Her gallery website showcases a few images from each of the photographers she represents; buyers can browse more images she’s chosen from the photographers’ archives in the “flat files” section of the website, or by contacting Jones-Florio. “I don’t want the HJF Gallery to be like an overstocked warehouse,” she says. “I don’t want people to get overwhelmed.”
Macel says that any time her work is published or featured in an auction for publications such as Fraction or a nonprofit art space she supports, “I notice a little bit of a bump in sales.” She also promotes her work herself in a “low-key” way, she says. At the holidays, she sends collectors a note and a small print; she’s also followed up with collectors by sending a copy of her book, May the Road Rise to Meet You. “It’s a way of staying in touch, and sending them a nice note, but also reminding them that I might have more stuff they can buy.”
PRINTING, SHIPPING, MAILING
Packing and mailing prints is “a ton of work, unless you have a full-time studio manager and one or two interns,” says Pfluger. Many photographers prefer to leave that chore to the lab that also handles their printing. Johnson, for example, has his images on file with White House Custom Colour, “which has an option for slightly more money to ship directly to a client.” The Florios work with their long-time lab, A Small Light Room in New York City, which handles shipping and, if the couple is out of town, will arrange to show prints to customers who might want to preview them in person. Other photographers represented by Jones-Florio are responsible for printing and shipping their own work via insured, trackable mail, and for following up with the buyer to confirm receipt.
Macel tells her buyers that once she has received payment via PayPal or a credit card transaction, shipping can take about two weeks, and costs between $100 and $150, depending on the size of the print: “I feel that if you’re going to invest $800 in a print, then you don’t mind spending $100 to make sure it gets to you properly.” She ships prints in containers made by Masterpak, which have foam corners to hold prints in place. The containers then slip into hard-sided sleeves. When one of her prints is in a charity auction or about to be featured, Macel will stock up on Masterpak containers and make extra prints so she can ship orders quickly.
“I try to add personal touches to show it’s coming straight from me, not the printer,” she adds. For example, when she shipped prints from her series “May the Road Rise to Meet You,” about her father’s work as a traveling salesperson, she wrote thank you notes on vintage travel postcards.

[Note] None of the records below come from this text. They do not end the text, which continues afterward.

Relaxed surfaces of AlSO4F (P-1)

Miller indices refer to the conventional cell with roughly a = 4.9 Å, b = 4.9 Å, c = 6.9 Å, alpha = 109.7°, beta = 108.4°, gamma = 92.6°. A slab's termination, or an adsorbate's site, needn't be the most stable one. Unless it was free, the lattice is the bulk crystal's, which may come from another functional.

A (010) slab (6 Al, 6 F, 24 O and 6 S atoms), relaxed in r2SCAN+rVV10:
42
Lattice="4.9844 0 0 2.0096 6.5149 0 0 0 28.9282" pbc="T T F"
O 2.728 6.468 6.723
S 2.919 6.221 8.098
O 4.282 5.702 8.4
O 1.953 5.226 8.667
O 0.76 0.98 8.92
F 5.258 3.396 9.346
Al 5.447 5.171 9.717
Al 4.622 1.862 9.98
F 3.632 0.406 10.233
O 3.104 2.838 10.478
O 4.038 5.023 11.007
O 1.653 4.635 11.202
S 2.985 4.046 11.343
O 5.499 1.886 11.56
O 3.136 3.61 12.742
S 5.338 1.41 12.944
O 4.094 0.63 13.038
O 1.497 0.553 13.251
O 5.327 2.558 13.863
F 4.86 5.11 14.094
Al 2.898 0.362 14.464
Al 3.903 3.62 14.464
F 2.946 2.13 14.834
O 2.479 4.681 15.066
O 4.299 0.171 15.677
O 1.703 0.094 15.89
S 2.468 5.829 15.984
O 4.67 3.629 16.186
O 2.307 5.353 17.368
S 4.821 3.193 17.586
O 1.168 2.604 17.726
O 3.768 2.216 17.921
O 4.702 4.401 18.451
F 2.165 0.319 18.696
Al 3.184 5.377 18.948
Al 2.359 2.069 19.211
F 2.548 3.844 19.582
O 2.061 6.26 20.008
O 0.869 2.013 20.261
O 3.523 1.538 20.528
S 4.887 1.018 20.83
O 5.078 0.772 22.205

A (100) slab (10 Al, 10 F, 40 O and 10 S atoms), relaxed in r2SCAN+rVV10 with the first 26 atoms held:
70
Lattice="4.9623 0 0 -2.1571 6.4675 0 0 0 38.7097" pbc="T T F"
F 1.763 1.226 14.973
O -0.595 5.253 15.733
O 3.213 3.143 15.832
O 3.813 0.177 16.246
O 0.615 3.211 16.215
S -0.655 3.936 16.39
S 3.549 0.349 17.676
O -0.918 4.108 17.821
O 2.279 1.075 17.852
O -0.318 1.142 18.234
O 1.332 5.499 18.334
F 1.131 3.06 19.094
Al 1.176 1.278 19.355
Al 0.097 4.511 19.355
F -0.937 5.963 19.615
O -1.138 3.524 20.376
O 2.67 1.413 20.475
O 0.072 1.481 20.858
O 1.112 4.915 20.889
S 3.764 2.206 21.033
S 0.849 5.087 22.319
O 3.501 2.378 22.464
O -0.421 5.812 22.495
O 1.944 5.88 22.877
O 0.789 3.769 22.977
F 0.588 1.33 23.737
O -0.15 3.553 6.876
S -0.428 3.708 8.248
O 3.267 4.456 8.509
O -0.562 2.358 8.937
O 0.627 4.456 8.991
F 4.253 0 9.708
Al 2.169 4.649 9.94
Al 3.458 1.514 10.186
F 2.282 2.85 10.303
O 2.103 0.483 10.956
O -1.291 4.895 11.17
O 1.111 4.89 11.517
O -0.53 1.88 11.657
S -0.145 5.645 11.672
S 4.116 2.076 13.082
O -0.355 5.9 13.112
O 2.83 2.782 13.206
O 0.223 2.902 13.634
O 4.067 0.766 13.744
F 1.677 4.79 14.445
Al 1.728 3.011 14.723
Al 0.63 6.235 14.693
Al -0.436 2.788 24.017
Al -1.533 6.012 23.987
F 3.48 4.232 24.265
O 3.247 1.789 24.965
O -0.029 6.121 25.076
O 2.327 6.241 25.504
S 3.197 0.479 25.628
O 0.55 3.123 25.598
S 0.339 3.378 27.038
O 2.882 0.675 27.053
O -0.917 4.133 27.193
O 1.485 4.128 27.54
O 0.249 2.073 27.753
F 2.875 6.173 28.407
Al 3.856 1.042 28.524
Al 2.988 4.374 28.769
F 3.061 2.555 29.002
O -0.433 4.567 29.719
O 2.913 0.198 29.773
O 1.89 4.567 30.201
S 0.622 5.315 30.461
O 0.345 5.47 31.834

A (010) slab (10 Al, 10 F, 40 O and 10 S atoms), relaxed in r2SCAN+rVV10 with the first 26 atoms held:
70
Lattice="4.9844 0 0 2.0096 6.5149 0 0 0 38.1058" pbc="T T F"
F 3.047 2.1 14.915
O 2.453 4.634 15.087
O 1.47 0.231 15.683
O 6.086 6.45 15.869
S 2.403 5.79 15.998
O 4.737 3.722 16.138
O 2.528 5.327 17.379
S 4.862 3.259 17.519
O 1.179 2.6 17.648
O 3.786 2.303 17.834
O 4.812 4.415 18.43
F 2.209 0.434 18.602
Al 2.357 2.172 19.053
Al 3.362 5.43 19.053
F 2.506 3.91 19.503
O 6.897 6.444 19.676
O 0.929 2.041 20.272
O 3.536 1.745 20.458
S 4.837 1.085 20.587
O 4.196 5.532 20.726
O 4.962 0.622 21.968
S 4.321 5.069 22.108
O 5.623 4.409 22.236
O 3.245 4.113 22.423
O 4.271 6.225 23.019
F 1.668 2.244 23.191
O 2.595 6.388 6.745
S 2.787 6.184 8.127
O 4.161 5.702 8.445
O 1.836 5.19 8.723
O 0.6 0.963 8.911
F 5.119 3.372 9.364
Al 5.32 5.138 9.759
Al 4.477 1.832 9.993
F 3.517 0.363 10.302
O 2.962 2.806 10.479
O 3.9 4.988 11.028
O 1.523 4.581 11.256
S 2.86 3.999 11.366
O 5.34 1.893 11.562
O 3.054 3.541 12.756
S 5.425 1.441 12.956
O 1.74 0.785 13.087
O 4.34 0.49 13.248
O 5.353 2.609 13.847
F 4.764 5.137 14.014
Al 3.888 3.625 14.442
Al 2.908 0.356 14.477
Al 1.807 3.988 23.628
Al 0.827 0.719 23.664
F 1.96 5.722 24.091
O 4.346 1.735 24.259
O 5.359 3.854 24.858
O 2.975 3.559 25.019
S 4.274 2.903 25.15
O 1.661 0.804 25.35
O 4.359 2.451 26.544
S 1.854 0.345 26.74
O 5.202 6.278 26.849
O 2.824 5.871 27.078
O 1.753 1.538 27.627
F 6.182 3.981 27.804
Al 5.222 2.512 28.112
Al 6.389 5.721 28.347
F 4.58 0.972 28.742
O 4.115 3.381 29.195
O 4.889 5.669 29.383
O 2.564 5.157 29.66
S 3.938 4.675 29.979
O 4.13 4.471 31.361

“It could take all day to get a print ready to send someone,” Macel notes. “But at the end of the day, I’d rather invest my time in that, and knowing that my work is in a collector’s home.” Eventually she hopes to sign with a gallery that will “take my work to a new level,” but she says there are advantages to handling her own print sales. “I keep all the profits,” she notes, and she has the flexibility to accept payment in installments, or to barter with fellow artists. And she appreciates the connections she makes with her collecting base. “I’m a firm believer in thank you notes, so even if I were working with a gallery, I like to think I could still reach out with a personal note,” she says. “I can’t get over the compliment of someone saying: I want to invest in this print.”